Type inference with implicit arguments
In some cases, it is possible to use implicit arguments to build a term which can be elaborated into different terms having different types (modulo =_R). It seems that, when Lambdapi tries to infer a type of such a term, it makes some unjustified steps during the unification.
Consider the following toy example.
constant symbol Type : TYPE;
constant symbol ' : Type → TYPE;
notation ' prefix 10;
constant symbol Π* (A : Type) (_ : ' A → Type) : Type;
constant symbol abs (A : Type) [B : ' A → Type] (_ : Π x : ' A, ' B x) : ' Π* A B;
constant symbol Nat : Type;
constant symbol Unit (x : ' Nat) : Type;
constant symbol unit (x : ' Nat) : ' Unit x;
type abs Nat unit;
type @abs Nat Unit unit;
When inferring the type of abs Nat unit, it gets elaborated into @abs Nat M unit and at some point we have to solve the problem x : Nat ⊢ ' Unit x = ' M x. Both M = Unit and M = λx, Unit x are solutions to this problem, so it would not be possible to infer the type of abs Nat unit. Still, Lambdapi does not complain and returns the type ' Π* Nat (λx, Unit x). Of course, if we try to force M = Unit by writing @abs Nat Unit unit, then Lambdapi returns ' Π* Nat Unit, which is not convertible to ' Π* Nat (λx, Unit x).
Is this the expected behavior?
https://github.com/Deducteam/lambdapi/blob/1fb1d9aa8d162279e0496d976b286fffc721f332/src/core/unif.ml#L408-L410 Unification in LP is only intended to be correct and predictable. As unification modulo rewriting is undecidable and may have many solutions, we only ask to try to return a solution that is reasonable (this is subjective). It is a tool to help users. If the result is not satisfactory, then the user can specify some implicit terms by hand. Here, the code could certainly be modified to avoid this useless eta-expansion but it would make it a little bit more complicated and less efficient. I don't know if this is worth the effort.

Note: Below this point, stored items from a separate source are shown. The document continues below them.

{"formula": "BeLiSb", "sg": "P63mc", "xc": "HSE", "calculated band-gap energy [eV]": 1.3}
{"formula": "Ga2Ba4NaB8O18Br3", "sg": "P42nm", "xc": "DD-r2SCANH with spin-orbit coupling", "calculated band-gap energy [eV]": 6.4}
{"formula": "HgGeTe", "sg": "P3m1", "xc": "HSE06+D3", "calculated band-gap energy [eV]": 0.0}
{"formula": "Cu24AsP7Se16S16", "sg": "Cm", "xc": "r2SCANh", "calculated band-gap energy [eV]": 1.2}
{"formula": "perovskite potassium metatantalate", "expt.": "band gap = 3.62 eV (perovskite, cubic, 286 K, second of two analyses, Faraday effect)", "xc": "DD-r2SCANH with spin-orbit coupling", "calculated band-gap energy [eV]": 4.1}
{"formula": "lanthanum indium oxide (LaInO3)", "sg": "Ibca", "xc": "HSE", "calculated band-gap energy [eV]": 3.1}
{"formula": "Ni3TlS3", "sg": "P63/m", "xc": "HSE06 with spin-orbit coupling", "calculated band-gap energy [eV]": 0.0}
{"formula": "Ga2TeSe2", "sg": "I41md", "case": "start: r²SCAN", "xc": "GW (G0W0 from r2SCAN)", "calculated band-gap energy [eV]": 3.0}
{"formula": "GaPtZr4", "sg": "I422", "xc": "r²SCAN", "calculated band-gap energy [eV]": 0.0}
{"formula": "Sn2Cd2SbAs3", "sg": "C2", "xc": "HSE", "calculated band-gap energy [eV]": 0.2}
{"formula": "chalcopyrite lithium selenoindate", "expt.": "LiInSe2 (Pna21): band gap = 2.85 eV", "xc": "r2SCAN+rVV10", "calculated band-gap energy [eV]": 2.1}
{"formula": "Ag3NO3Se", "sg": "P213", "xc": "HSE", "calculated band-gap energy [eV]": 2.3}
{"formula": "AcAlO3", "sg": "Pm-3m", "xc": "HSE", "calculated band-gap energy [eV]": 5.6}
{"formula": "Mn7Sb10O18Br8", "sg": "P-1", "xc": "r2SCAN+U+rVV10", "calculated band-gap energy [eV]": 2.3}
{"formula": "Pb3Ca9O2", "sg": "P-3m1", "xc": "HSE", "calculated band-gap energy [eV]": 0.6}
{"formula": "SnIn2Te", "sg": "I-42d", "xc": "QSGW", "calculated band-gap energy [eV]": 0.3}
{"formula": "Zr2Dy2O7 pyrochlore", "xc": "HSE", "remark": "4f levels left out", "calculated band-gap energy [eV]": 4.3}
{"formula": "Ti2MnZnO6", "sg": "R3", "xc": "HSE", "calculated band-gap energy [eV]": 3.6}
{"formula": "Ti7ZrCa8O24", "sg": "I4/m", "xc": "HSE", "calculated band-gap energy [eV]": 4.0}
{"formula": "Tb6AuSb5", "sg": "C2/m", "xc": "HSE", "remark": "4f levels left out", "calculated band-gap energy [eV]": 0.0}
{"formula": "Al19Ir6", "sg": "C2/m", "xc": "r²SCAN", "calculated band-gap energy [eV]": 0.0}
{"formula": "Pt2Gd7Te2", "sg": "Imm2", "xc": "HSE", "calculated band-gap energy [eV]": 0.0}
{"formula": "SnMgK2Te4", "sg": "I-42m", "xc": "HSE", "calculated band-gap energy [eV]": 1.6}
{"formula": "hexagonal Na3Sb", "sg": "P63/mmc", "expt.": "band gap = 1.1 eV (hexagonal, Na3As type, n-type)", "xc": "r2SCANh", "calculated band-gap energy [eV]": 1.3}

I don't think that we should prefer one solution instead of another, but my point is that I thought that the unification tried to preserve all solutions. If unification is only used to help users with implicits I agree that this is not a problem, but I have the impression that the subject reduction algorithm uses unification to simplify the LHS constraints. Given that these simplifications do not preserve all solutions, isn't this a problem? Anyway, I have the impression that this is the only step of the unification algorithm that does not preserve all solutions, so one approach could be to simply remove this step. However, I'm not familiar with the code to be sure that this is indeed the case.